Kalabhairava Name 91: Kolahala-Dhvanaye - Meaning and Significance

Compiled by: Kaliputra-Ashish and Kaliputra-Abhi

Om Shri Gurubhyo Namah, Jai Ma Adya, Jai Khyapa Parampara.

91. Kolahala-Dhvanaye

Kalabhairava Name

The Lord Whose Roar Fills the Universe With Great Upheaval.

The ninety-first name, Kolahala-Dhvanaye, evokes sound in its most overwhelming form. This is not gentle music or passing noise. It is the divine roar that shakes worlds, scatters false certainty, and announces the presence of Bhairava with unmistakable force. The name points to a sound so vast that it belongs equally to cosmic movement and inner awakening.

Elaboration

The name joins kolahala, meaning uproar, tumult, or resounding commotion, with dhvani, meaning sound, resonance, or roar. Together they praise Kalabhairava as the one whose sound is not small or private. His presence arrives as a vibration that can unsettle the whole field of existence.

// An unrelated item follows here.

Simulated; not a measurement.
{"material": "amorphous Ge₁₈Sb₁₂Se₇₀", "family": "chalcogenide glasses", "design": {"Ge": 18, "As": 0, "Sb": 12, "Si": 0, "Ga": 0, "chalcogens": {"Se": 100}}, "nominal_atomic_percent": {"Ge": 18, "Sb": 12, "Se": 70.0}, "method": "One small cell of this glass, which a learned potential quenched from the melt. r²SCAN-D3 in the DFT code relaxed the atoms without spin, in a cell whose volume the potential had set, and HSE06 was run on the result. A gap lies between a cell's highest filled and lowest empty levels at Γ. The gap without tail states leaves about four orbitals per hundred atoms out of each band. The formation energy is from the elements' crystals, with no correction. The quench is many orders of magnitude faster than any real melt's, and the glass has no hydrogen or pores, so a deposited film may be denser or lighter. This composition may crystallise or unmix when it is really melted. In tests r²SCAN-D3 lowered the potential's resting cells by 20 to 75 meV/atom, so the potential's structures are approximate.", "check_against_measurements": "None of these values has been checked against measurements.", "atoms_in_the_cell": {"Ge": 14, "Sb": 10, "Se": 56}, "shows_crystalline_order": false, "formation_energy_ev_per_atom": -0.152, "relaxation": {"converged": true, "steps": 22, "energy_change_ev": -1.926, "largest_force_left_ev_per_angstrom": 0.04}, "structure_from_the_learned_potential": {"cubic_cell_side_angstrom": 13.632, "positions_angstrom": {"Ge": [[4.39, 0.213, 2.497], [8.208, 9.348, 10.214], [11.536, 2.29, 8.815], [9.838, 12.126, 0.244], [12.193, 6.262, 12.497], [4.349, 3.163, 9.172], [9.407, 8.694, 6.849], [5.957, 6.733, 1.525], [8.102, 13.156, 3.135], [11.995, 12.844, 11.016], [0.913, 11.584, 12.237], [2.285, 9.732, 8.044], [1.425, 3.712, 8.184], [6.002, 9.415, 7.744]], "Sb": [[0.231, 7.116, 2.1], [7.804, 1.581, 9.03], [6.142, 6.156, 5.265], [5.115, 2.624, 5.423], [8.009, 4.105, 0.553], [5.162, 5.611, 12.148], [12.062, 11.808, 3.101], [3.878, 11.067, 0.763], [12.998, 10.527, 6.439], [11.699, 5.314, 6.61]], "Se": [[13.179, 4.8, 3.13], [5.949, 11.591, 8.771], [10.804, 7.098, 10.757], [6.691, 1.157, 11.376], [1.363, 10.389, 0.618], [9.85, 10.171, 8.687], [9.151, 6.404, 7.35], [0.386, 10.287, 4.059], [7.721, 11.009, 0.404], [7.707, 5.103, 11.823], [6.681, 7.748, 9.312], [8.465, 0.006, 5.433], [2.948, 9.468, 10.344], [6.215, 13.513, 6.039], [6.604, 1.031, 2.113], [0.748, 4.617, 6.152], [6.713, 11.053, 10.969], [11.609, 7.309, 0.866], [0.187, 0.024, 2.488], [9.714, 2.917, 10.18], [9.739, 13.068, 11.705], [13.586, 0.131, 12.516], [3.528, 13.604, 0.31], [2.863, 1.777, 7.891], [9.447, 8.519, 12.068], [3.247, 1.889, 3.692], [7.802, 10.827, 2.794], [3.878, 4.976, 5.641], [4.61, 2.262, 11.377], [8.271, 6.41, 1.761], [11.136, 5.406, 4.044], [4.987, 7.67, 3.419], [7.007, 3.957, 4.148], [7.423, 9.585, 5.838], [11.841, 13.313, 5.452], [11.853, 3.886, 12.627], [12.011, 13.582, 8.75], [1.726, 6.008, 0.259], [11.652, 10.709, 0.635], [6.489, 3.736, 8.285], [0.21, 0.704, 4.726], [0.388, 8.385, 7.589], [3.99, 8.77, 6.666], [4.988, 4.586, 0.95], [13.327, 3.513, 9.809], [10.634, 3.634, 0.953], [2.943, 11.739, 10.976], [3.015, 5.116, 9.305], [1.637, 11.871, 7.397], [12.85, 10.611, 10.891], [10.994, 9.051, 5.162], [10.064, 0.216, 1.926], [5.478, 7.996, 13.204], [10.891, 2.848, 6.606], [4.037, 11.652, 3.314], [0.781, 6.835, 11.909]]}}, "structure_relaxed_by_dft": {"cubic_cell_side_angstrom": 13.632, "positions_angstrom": {"Ge": [[4.229, 0.386, 2.228], [8.41, 9.402, 10.113], [11.366, 2.159, 9.007], [9.984, 12.321, 0.688], [12.081, 6.327, 12.645], [4.295, 3.193, 9.043], [9.515, 8.529, 6.578], [5.546, 6.821, 1.321], [7.791, 13.144, 3.34], [12.064, 12.797, 11.178], [1.015, 11.465, 12.204], [2.431, 9.386, 8.22], [1.319, 3.435, 8.101], [6.087, 9.294, 7.661]], "Sb": [[13.473, 6.904, 2.465], [7.822, 1.646, 9.117], [5.964, 6.359, 5.079], [5.372, 2.736, 4.674], [7.94, 4.087, 0.26], [5.296, 5.866, 11.787], [12.14, 11.808, 3.498], [3.919, 11.198, 0.65], [13.45, 10.558, 6.512], [11.845, 5.101, 6.762]], "Se": [[13.003, 4.415, 3.023], [5.992, 11.506, 8.584], [10.86, 7.2, 10.804], [6.246, 0.956, 11.101], [1.421, 10.431, 0.647], [10.011, 9.934, 8.476], [9.16, 6.238, 6.801], [0.633, 10.395, 4.065], [7.868, 11.217, 0.52], [7.848, 5.308, 11.675], [6.918, 7.752, 9.257], [7.724, 0.115, 5.646], [3.184, 9.145, 10.482], [5.427, 0.428, 6.003], [6.543, 0.986, 1.987], [0.618, 3.987, 5.971], [6.942, 11.186, 10.715], [11.368, 7.318, 1.014], [13.605, 0.305, 2.648], [9.643, 2.984, 10.405], [10.0, 13.363, 12.22], [0.32, 0.119, 12.244], [3.52, 0.067, 0.003], [2.902, 1.614, 7.957], [9.539, 8.731, 12.076], [3.288, 2.31, 3.211], [7.631, 10.814, 2.819], [4.078, 4.691, 5.748], [4.643, 2.654, 11.327], [7.898, 6.379, 1.884], [11.154, 5.238, 4.273], [4.526, 7.655, 3.227], [7.192, 4.611, 3.455], [7.447, 9.43, 5.711], [12.91, 13.481, 6.247], [11.961, 3.94, 12.71], [11.358, 13.397, 8.983], [1.568, 6.279, 0.57], [11.786, 10.883, 1.094], [6.469, 3.653, 8.188], [0.884, 0.453, 4.78], [0.472, 8.238, 7.577], [4.095, 8.405, 6.771], [4.744, 4.754, 0.46], [13.339, 3.191, 9.857], [10.439, 3.578, 0.79], [3.138, 11.409, 11.051], [2.782, 5.0, 9.253], [2.047, 11.581, 7.618], [12.801, 10.533, 11.046], [11.296, 9.074, 5.155], [9.903, 0.275, 2.506], [5.535, 8.195, 13.074], [10.774, 2.699, 6.794], [3.905, 11.935, 3.213], [0.628, 7.093, 12.219]]}}, "run_times": ["a learned potential's quench at 0.5 K/ps in LAMMPS, 4 melts to a run, 4 runs (400 atoms): 5,717 to 5,793 s each on 4 vCPUs (AMD EPYC).", "a learned potential's quench of 6 small cells in LAMMPS (80 atoms): 212 s on 4 vCPUs (AMD EPYC).", "r²SCAN-D3 relaxation, 6 runs (80 to 83 atoms): 244 to 611 s each on 16 vCPUs (AMD EPYC, Intel Xeon).", "r²SCAN-D3 single point, 6 runs (80 to 83 atoms): 11 to 27 s each on 16 vCPUs (AMD EPYC, Intel Xeon).", "HSE06 single point, 6 runs (80 to 83 atoms): 34 to 120 s each on 16 vCPUs (AMD EPYC, Intel Xeon)."]}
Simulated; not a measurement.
{"formula": "TaNbC", "space_group": "Pnma", "property": "relaxed structure and formation energy", "method": {"name": "r²SCAN", "program": "dft", "known_error": "On alloys and other crystals with few anions or none in our tests, it missed measured formation enthalpies by 0.05 eV per atom and volumes by 1.5% on average. Its competing phases and elements may have used any of our builds. Put on one zero, their energies agreed within 0.13 meV per atom in nine of ten, but about one magnetic run in fifty ended in another state."}, "notes": ["A learned potential took the relaxation's first steps, and DFT finished it. No distortion of lower symmetry was looked for, except any that an order of spins or orbitals brings, so the crystal may be unstable against one.", "The values with spin–orbit coupling rest on a further run, with no atom moved. All the others leave it out.", "The hull is built from a list of measured and predicted phases of these elements, in the same method. Most of those were relaxed by a learned potential and then loosely by DFT, which in a few left the potential's cell as it was.", "In our tests the cohesive energies of 22 transition metals missed by 0.4 eV per atom on average, and a compound carries its elements' errors in proportion.", "The states at the Fermi level are averaged over about 0.1 eV.", "The formation energy is relative to bcc Ta, bcc Nb and graphite."], "structure": {"cell": {"a": 10.947, "b": 3.084, "c": 4.956}, "sites": [["Ta", "4c", 0.2038, 0.25, 0.2351], ["Nb", "4c", 0.0462, 0.25, 0.7466], ["C", "4c", 0.3752, 0.25, 0.9884]], "relaxed_in": "r²SCAN", "before_relaxation": {"source": "a calculated one from the Alexandria database", "space_group": "Pnma", "cell": {"a": 10.983, "b": 3.102, "c": 4.983}, "sites": [["Ta", "4c", 0.204, 0.25, 0.2365], ["Nb", "4c", 0.0458, 0.25, 0.7461], ["C", "4c", 0.3743, 0.25, 0.9888]]}}, "values": {"formation_energy_eV_per_atom": -0.628, "energy_above_hull_meV_per_atom": 17, "cohesive_energy_eV_per_atom": 7.96, "band_gap_eV": 0.0, "states_at_fermi_level_per_eV_per_atom": 0.19, "unenhanced_sommerfeld_coefficient_mJ_per_K2_per_mol_of_atoms": 0.45, "density_g_per_cm3": 11.35, "volume_Å3_per_atom": 13.94, "magnetic_order": "none", "formation_energy_with_spin_orbit_eV_per_atom": -0.632, "band_gap_with_spin_orbit_eV": 0.0, "states_at_fermi_level_with_spin_orbit_per_eV_per_atom": 0.18, "dimensions_of_bonding": 3, "is_polar": false, "nearest_neighbours_Å": {"Ta–C": 2.17, "Nb–C": 2.18}, "neighbours": {"Ta": "3 C (2 at 2.17 and 1 at 2.24 Å), 6 Nb (1 at 2.97, 1 at 3.07 and 4 at 3.14 Å) and 6 Ta (2 at 3.08 and 4 at 3.09 Å)", "Nb": "3 C (2 at 2.18 and 1 at 2.21 Å), 6 Ta (1 at 2.97, 1 at 3.07 and 4 at 3.14 Å) and 6 Nb (2 at 3.06, 2 at 3.08 and 2 at 3.12 Å)", "C": "3 Ta (2 at 2.17 and 1 at 2.24 Å) and 3 Nb (2 at 2.18 and 1 at 2.21 Å) [CTa₃Nb₃ octahedron]"}, "lowest_mixture_of_other_formulas": [{"formula": "Nb2C", "space_group": "Pnma", "share_of_atoms": 0.5, "formation_energy_eV_per_atom": -0.591, "structure_is_from": "the Materials Project"}, {"formula": "Ta2C", "space_group": "P-3m1", "share_of_atoms": 0.5, "formation_energy_eV_per_atom": -0.698, "structure_is_from": "the Materials Project"}], "energy_above_that_mixture_meV_per_atom": 17}, "notes_on_the_results": {"notes": ["Through its 3 C, Ta shares an edge with 1 Nb, and corners with 6 Ta (Ta–C–Ta 89 to 91°) and 7 Nb. Through its 3 C, Nb shares edges with 1 Ta and 2 Nb, and corners with 7 Ta and 2 Nb (Nb–C–Nb 90°).", "Another structure of this formula, one from Alexandria in space group C2/m, lies 13 meV per atom below the crystal. That structure has a formation energy of −0.640 eV per atom and 14.0 Å³ per atom, and is listed with 6 atoms in its primitive cell. On its own mesh of k-points, that structure's gap is zero in r²SCAN.", "No lower state came from starting with parallel spins.", "Its electrons could fill whole bands, but these overlap the next by at least 0.95 eV."]}, "run_times": {"relaxation_and_ground_state": ["The learned potential PET-MAD, first guess at the structure, which DFT may not use (12 atoms): 11 s on 4 vCPUs (Intel Xeon).", "r²SCAN single point, 4 runs (12 atoms): from 14 s (216 k-points, light settings) to 24 s (216 k-points, spin-polarised, light settings) on 4 vCPUs (AMD EPYC), summing to 75 s.", "r²SCAN single point (12 atoms, 576 k-points): 9 s on 16 vCPUs (AMD EPYC).", "r²SCAN relaxation (12 atoms, 240 k-points, 5 steps): 9 s on 16 vCPUs (AMD EPYC).", "r²SCAN single point with band energies (12 atoms, 264 k-points, bands at 246 k-points): 13 s on 16 vCPUs (AMD EPYC).", "r²SCAN single point with density of states (12 atoms, 120 k-points, 960-point k-mesh for the density of states): 9 s on 16 vCPUs (AMD EPYC).", "r²SCAN+SOC single point with density of states (12 atoms, 120 k-points, 960-point k-mesh for the density of states): 27 s on 16 vCPUs (AMD EPYC).", "Together these used 24 vCPU-minutes."]}}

A roar larger than ordinary sound

In this name, Bhairava's roar is more than physical noise. It can be understood as a cosmic vibration, a force that fills space and cannot be ignored. Traditional spiritual language often speaks of creation, preservation, and dissolution through sound and mantra. Here, Bhairava's sound belongs to that order. It is the reverberation of divine power moving through the universe.

Why the uproar matters

The uproar in Kolahala is not pointless disturbance. It is the breaking of complacency. On the cosmic level, it suggests the immense turbulence through which worlds arise, endure, and pass away. On the inner level, it can be read as the shock that tears through ignorance, ego, and attachment. Bhairava's roar disturbs what needs to be disturbed so that truth can stand exposed.

Fierce, but not chaotic

This name does not present Kalabhairava as the lord of confusion. The tumult belongs to his mastery, not to disorder without meaning. His roar terrifies what clings to falsehood, yet it also protects the devotee by clearing away illusion. What sounds fearsome from one side is grace from another.

What this name teaches

To meditate on Kolahala-Dhvanaye is to remember that the divine does not always arrive softly. Sometimes awakening comes as a force that interrupts, shakes, and strips away pretense. Bhairava's roar is fierce because it is truthful. It does not flatter the ego. It compels the seeker to wake up.


Spiritual Insight

Contemplating Kolahala-Dhvanaye reminds the seeker that Bhairava's fierce sound is not mere terror, but a grace that breaks illusion and calls consciousness awake.